As a young Traveller, I was lucky to have parents who strongly believed in school. I was able to get basic primary education. My parents had eight children and, as I am second-eldest, I look back and cannot understand how my mother, who had no access to water, toilets or electricity, in rain, sunshine or snow, made sure we got up and went to school.
My parents never went to school so they didn't know anything about many of the issues involved. For example, the policy in some to have separate Traveller classes and playground areas, and putting Traveller children to the back of the class and allowing them to kill time by drawing.
Common questions I hear are: "Why don't you Travellers go to school and get jobs like normal people?" The majority of Traveller children who go to school can't wait to finish primary so they can be free and get back to mixing with their own. They are made feel so uncomfortable by the racist attitudes of some teachers and peers and have to hide that they are Travellers to fit in and be "normal". When you experience that negative attitude at such a young age, you tend to avoid the unnecessary.
On a positive note, I have a nephew who is eight and his teacher let every child on a mock stage tell all about their homes and families. As a child from a home where being a Traveller is a positive thing and he is encouraged to be himself, he was the first up to tell about his "mobile home". For me that is a dramatic change.

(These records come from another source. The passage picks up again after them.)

According to WC, L12 FePd3 (Pm-3m) (at 2.5 GPa) has a N(E) within ~0.2 eV of EF of 0.721 states/eV per atom, a spin polarization near the Fermi level of -43.33 % and a largest local spin magnetic moment μ_spin of 3.368 Bohr magnetons. Measurements on FePd3 (AuCu3 type, Pm-3m) at ambient pressure find an ordered moment of 2.73 μB (for Fe, literature value, atomic order possibly incomplete).

According to LDA, CGeTi₂ MAX phase has a N(E) within ~0.2 eV of EF of 0.407 states/eV per atom.

At the r²SCAN level, TiFe2Al (P4/mmm) shows a N(E) within ~0.2 eV of EF of 0.927 states/eV per atom, a mean Fermi velocity ⟨vF⟩ of 1.987 10⁵ m/s, a spin polarization near the Fermi level of -76.39 % and a largest local spin magnetic moment μ_spin of 0.551 Bohr magnetons.

At the TM level, MnSe₃V (P2₁/m) (+2.25% (001) biaxial strain) shows a N(E) within ~0.2 eV of EF of 0.388 states/eV per atom and a largest local spin magnetic moment μ_spin of 3.553 Bohr magnetons.

At the LAK level, AlRu₂Ti (P4/mmm) shows a N(E) within ~0.2 eV of EF of 0.577 states/eV per atom and a mean Fermi velocity ⟨vF⟩ of 3.964 10⁵ m/s.

According to r²SCAN, B₆LaY₂ (R3̄m) ((0001) biaxial strain, ε∥ = +3%, ε⊥ = 0) has a N(E) within ~0.2 eV of EF of 0.415 states/eV per atom and a mean biaxial stress (tension positive) of 5.059 GPa.

At the PBEsol level, CsCl-type AgCd (+1.5% (001) biaxial strain) shows a N(E) within ~0.2 eV of EF of 0.253 states/eV per atom, a mean Fermi velocity ⟨vF⟩ of 15.20 10⁵ m/s and a mean biaxial stress (tension positive) of -0.020 GPa.

At the PBEsol level, NiAu5 (C2/m) shows a N(E) within ~0.2 eV of EF of 0.455 states/eV per atom.

At the r²SCAN level, TiMoCo6 (P-6m2) (-2% biaxial strain in the (0001) plane) shows a N(E) within ~0.2 eV of EF of 0.763 states/eV per atom, a strain energy per atom of 16.65 meV per atom and a mean biaxial stress (tension positive) of -12.23 GPa.

According to PBEsol, O₄PtTi (P2/m) has a N(E) within ~0.2 eV of EF of 0.110 states/eV per atom, an isotropic shear modulus μ (Hill approximation) of 66.45 GPa, a VRH-averaged elastic modulus E of 183.0 GPa, a Poisson's ratio (Hill) of 0.377, a longitudinal sound speed in the polycrystalline material of 6.488 km s⁻¹ and an aggregate shear-wave velocity VS of 2.882 km s⁻¹.

According to mTASK, Mn4N (Pm-3m) (+1.6% uniaxial strain along [111]) has a N(E) within ~0.2 eV of EF of 0.704 states/eV per atom, a spin polarization near the Fermi level of -0.29 % and a largest local spin magnetic moment μ_spin of 3.864 Bohr magnetons. In the lab, unstrained Mn4N (ε, Pm-3m) shows an ordered moment of 3.53 μB (for Mn, 300 K, corner site Mn I (0,0,0), neutron diffraction).

According to PBEsol, Ir₂NiSe₄ (C2/m) (-2.4% uniaxial deformation along [001]) has a N(E) within ~0.2 eV of EF of 0.681 states/eV per atom, a strain energy per atom of 3.053 meV per atom and a uniaxial tensile stress (negative in compression) of -2.370 GPa.

At the v2-sregTM level, IrRu₇W₂ (P3m1) shows a N(E) within ~0.2 eV of EF of 0.835 states/eV per atom.

According to vdW-DF3-opt2, HfN₂SiZr₄ (P6̄m2) (with the lattice vectors of Ti₄HfSiN₂) has a N(E) within ~0.2 eV of EF of 0.486 states/eV per atom.

According to SG4, ScSeY (P4/nmm) (with the lattice vectors of YScTe) has a N(E) within ~0.2 eV of EF of 1.032 states/eV per atom, an isotropic shear modulus μ (Hill approximation) of 28.05 GPa, a VRH-averaged elastic modulus E of 67.77 GPa, a C11 of 64.01 GPa, a C12 of 35.82 GPa and a C13 of 18.21 GPa.

At the PBEsol level, Ge₄NiPd₅ (Pm) (+1.5% uniaxial deformation along [100]) shows a N(E) within ~0.2 eV of EF of 0.220 states/eV per atom, a strain energy per atom of 0.776 meV per atom and a uniaxial tensile stress (negative in compression) of 1.217 GPa.

According to LDA, AsHgP (C2) (-3.6% uniaxial deformation along [010]) has a N(E) within ~0.2 eV of EF of 0.216 states/eV per atom.

According to r²SCAN, GaNV₃ (Cmcm) has a N(E) within ~0.2 eV of EF of 0.742 states/eV per atom.

According to r2SCAN+rVV10, NbS₆Sn₂ (R3̄) has a N(E) within ~0.2 eV of EF of 0.252 states/eV per atom.

According to PBEsol, RhSn (C2/m) has a N(E) within ~0.2 eV of EF of 0.265 states/eV per atom, a mean Fermi velocity ⟨vF⟩ of 4.439 10⁵ m/s and a total-energy difference E − E_P213 of 59.44 meV per atom.

According to r2SCAN+SOC, BiVF6 (Fm-3m) (remark: doubtful: the average over energy may be far from the value at the Fermi level itself, and can even change the other way) has a N(E) within ~0.2 eV of EF of 1.002 states/eV per atom.

According to SOGGA, HfSe (P6₃/mmc) has a N(E) within ~0.2 eV of EF of 0.294 states/eV per atom, an isotropic shear modulus μ (Hill approximation) of 97.79 GPa, a VRH-averaged elastic modulus E of 239.4 GPa, a C11 of 225.6 GPa, a C12 of 94.12 GPa and a C13 of 97.60 GPa.

According to optPBE-vdW, Al₅N₂Sb₃ (Cm) has a N(E) within ~0.2 eV of EF of 0.229 states/eV per atom.

At the r²SCAN level, B₂Ir₂Pb (I4/mmm) (remark: doubtful) shows a N(E) within ~0.2 eV of EF of 0.465 states/eV per atom.

According to r2SCAN+D3(BJ), manganese disulfide (MnS₂) (Fmm2) has a N(E) within ~0.2 eV of EF of 0.328 states/eV per atom, a mean Fermi velocity ⟨vF⟩ of 3.929 10⁵ m/s, a spin polarization near the Fermi level of 97.37 % and a largest local spin magnetic moment μ_spin of 3.362 Bohr magnetons. Experiment gives MnS2 (Pa-3) an ordered moment of 5 μB (for Mn, 4.2 K).

According to r2SCAN-L, Ge₂NiSi₂Ti₃ (Pmm2) has a N(E) within ~0.2 eV of EF of 0.522 states/eV per atom.

At the LDA level, BaHfO₆Ti₂ (P4/mmm) shows a N(E) within ~0.2 eV of EF of 0.461 states/eV per atom.

According to PBEsol+SOC, Li₂O₃Ta (Immm) has a N(E) within ~0.2 eV of EF of 0.193 states/eV per atom.

At the r2SCAN+rVV10 level, AsSc₄SnTe₂ (P2/m) (with the lattice vectors of Sc₄GeAsTe₂) shows a N(E) within ~0.2 eV of EF of 0.325 states/eV per atom.

At the PBEsol level, Ge₃S₄Sn (Pmmm) shows a N(E) within ~0.2 eV of EF of 0.036 states/eV per atom.

According to HSEsol, BaCu₂Pt₃ (P6/mmm) has a N(E) within ~0.2 eV of EF of 0.212 states/eV per atom, an isotropic shear modulus μ (Hill approximation) of 68.15 GPa, a VRH-averaged elastic modulus E of 176.8 GPa, a C11 of 241.3 GPa, a C12 of 102.5 GPa and a C13 of 90.52 GPa.

According to r2SCAN-L, Co₂FeNPt (P4/mmm) (-2% (001) biaxial strain) has a N(E) within ~0.2 eV of EF of 0.598 states/eV per atom, a spin polarization near the Fermi level of -54.93 % and a largest local spin magnetic moment μ_spin of 2.749 Bohr magnetons.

On the other hand the experience of being different is too often punished. The old segregated classes are mostly gone. The new system is withdrawal, where Traveller children taken out of their class go to the resource teacher. I have another nephew who is top of his class. When he moved to a new school he was automatically withdrawn from class because he is a Traveller.
I don't see why this should happen. It's like saying that because you're a Traveller you must be stupid. I know from talking to other teachers that in other countries withdrawing a child from class is the last resort. If they need help the help is brought into the classroom. Why can't we do that here?
For me the way forward is for schools and other service-providers to recognise that the people using their services are from a lot of different backgrounds.
They need to take steps to deal with racism by developing antiracist policies for inclusion and involvement of Traveller children and children from minority ethnic backgrounds.